*WHAT YOU ARE ASKED TO DO*.
Working through the lines below, return each one that holds "potential".

*THE RECORDS*.
Relaxed structures: SrAu4Sn

In SrAu4Sn, every Au atom was replaced by Cu, Zn, Ag or Pt. Each began in the structure of SrAu4Sn, and the atoms and the lattice relaxed within its symmetry.

SrAu4Sn (F-43m), relaxed in PBEsol (VASP):
{"group": "F-43m", "cell": {"a": 7.934}, "sites": [["Au", "16e", 0.1248, 0.1248, 0.6248], ["Sn", "4c", 0.25, 0.25, 0.25], ["Sr", "4a", 0, 0, 0]]}

SrAu4Sn (F-43m), relaxed in BEEF-vdW (VASP):
{"group": "F-43m", "cell": {"a": 8.19}, "sites": [["Au", "16e", 0.1249, 0.1249, 0.6249], ["Sn", "4c", 0.25, 0.25, 0.25], ["Sr", "4a", 0, 0, 0]]}

SrAu4Sn (F-43m), relaxed in B3LYP (VASP):
{"group": "F-43m", "cell": {"a": 8.223}, "sites": [["Au", "16e", 0.1249, 0.1249, 0.6249], ["Sn", "4c", 0.25, 0.25, 0.25], ["Sr", "4a", 0, 0, 0]]}

SrAu4Sn (F-43m), relaxed in AM05 (SIESTA):
{"group": "F-43m", "cell": {"a": 7.966}, "sites": [["Au", "16e", 0.1249, 0.1249, 0.6249], ["Sn", "4c", 0.25, 0.25, 0.25], ["Sr", "4a", 0, 0, 0]]}

SrCu4Sn (F-43m), relaxed in AM05 (SIESTA):
{"group": "F-43m", "cell": {"a": 7.279}, "sites": [["Cu", "16e", 0.1245, 0.1245, 0.6245], ["Sn", "4c", 0.25, 0.25, 0.25], ["Sr", "4a", 0, 0, 0]]}

SrZn4Sn (F-43m), unstable to distortion according to a learned potential, relaxed in r2SCAN (VASP):
{"group": "F-43m", "cell": {"a": 7.895}, "sites": [["Sn", "4c", 0.25, 0.25, 0.25], ["Sr", "4a", 0, 0, 0], ["Zn", "16e", 0.1255, 0.1255, 0.6255]]}

SrZn4Sn (F-43m), unstable to distortion according to a learned potential, relaxed in AM05 (SIESTA):
{"group": "F-43m", "cell": {"a": 7.781}, "sites": [["Sn", "4c", 0.25, 0.25, 0.25], ["Sr", "4a", 0, 0, 0], ["Zn", "16e", 0.1263, 0.1263, 0.6263]]}

SrAg4Sn (F-43m), relaxed in r2SCAN (VASP):
{"group": "F-43m", "cell": {"a": 8.019}, "sites": [["Ag", "16e", 0.125, 0.125, 0.625], ["Sn", "4c", 0.25, 0.25, 0.25], ["Sr", "4a", 0, 0, 0]]}

SrAg4Sn (F-43m), relaxed in B3LYP (VASP):
{"group": "F-43m", "cell": {"a": 8.236}, "sites": [["Ag", "16e", 0.1251, 0.1251, 0.6251], ["Sn", "4c", 0.25, 0.25, 0.25], ["Sr", "4a", 0, 0, 0]]}

SrAg4Sn (F-43m), relaxed in AM05 (SIESTA):
{"group": "F-43m", "cell": {"a": 7.945}, "sites": [["Ag", "16e", 0.125, 0.125, 0.625], ["Sn", "4c", 0.25, 0.25, 0.25], ["Sr", "4a", 0, 0, 0]]}

SrPt4Sn (F-43m), unstable to distortion according to a learned potential, relaxed in BEEF-vdW (VASP):
{"group": "F-43m", "cell": {"a": 7.818}, "sites": [["Pt", "16e", 0.1246, 0.1246, 0.6246], ["Sn", "4c", 0.25, 0.25, 0.25], ["Sr", "4a", 0, 0, 0]]}

SrPt4Sn (F-43m), unstable to distortion according to a learned potential, relaxed in r2SCAN (VASP):
{"group": "F-43m", "cell": {"a": 7.707}, "sites": [["Pt", "16e", 0.1245, 0.1245, 0.6245], ["Sn", "4c", 0.25, 0.25, 0.25], ["Sr", "4a", 0, 0, 0]]}

SrPt4Sn (F-43m), unstable to distortion according to a learned potential, relaxed in AM05 (SIESTA):
{"group": "F-43m", "cell": {"a": 7.637}, "sites": [["Pt", "16e", 0.1246, 0.1246, 0.6246], ["Sn", "4c", 0.25, 0.25, 0.25], ["Sr", "4a", 0, 0, 0]]}

SrPt4Sn (F-43m), held on the lattice of SrAu4Sn, relaxed in PBEsol (VASP):
{"group": "F-43m", "cell": {"a": 7.938}, "sites": [["Pt", "16e", 0.1244, 0.1244, 0.6244], ["Sn", "4c", 0.25, 0.25, 0.25], ["Sr", "4a", 0, 0, 0]]}

SrPt4Sn (F-43m), held on the lattice of SrAu4Sn, relaxed in r2SCAN (VASP):
{"group": "F-43m", "cell": {"a": 8.026}, "sites": [["Pt", "16e", 0.1243, 0.1243, 0.6243], ["Sn", "4c", 0.25, 0.25, 0.25], ["Sr", "4a", 0, 0, 0]]}

SrPt4Sn (F-43m), held on the lattice of SrAu4Sn, relaxed in AM05 (SIESTA):
{"group": "F-43m", "cell": {"a": 7.971}, "sites": [["Pt", "16e", 0.1244, 0.1244, 0.6244], ["Sn", "4c", 0.25, 0.25, 0.25], ["Sr", "4a", 0, 0, 0]]}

*RESULT*.
SrZn4Sn (F-43m), unstable to distortion according to a learned potential, relaxed in r2SCAN (VASP):
SrZn4Sn (F-43m), unstable to distortion according to a learned potential, relaxed in AM05 (SIESTA):
SrPt4Sn (F-43m), unstable to distortion according to a learned potential, relaxed in BEEF-vdW (VASP):
SrPt4Sn (F-43m), unstable to distortion according to a learned potential, relaxed in r2SCAN (VASP):
SrPt4Sn (F-43m), unstable to distortion according to a learned potential, relaxed in AM05 (SIESTA):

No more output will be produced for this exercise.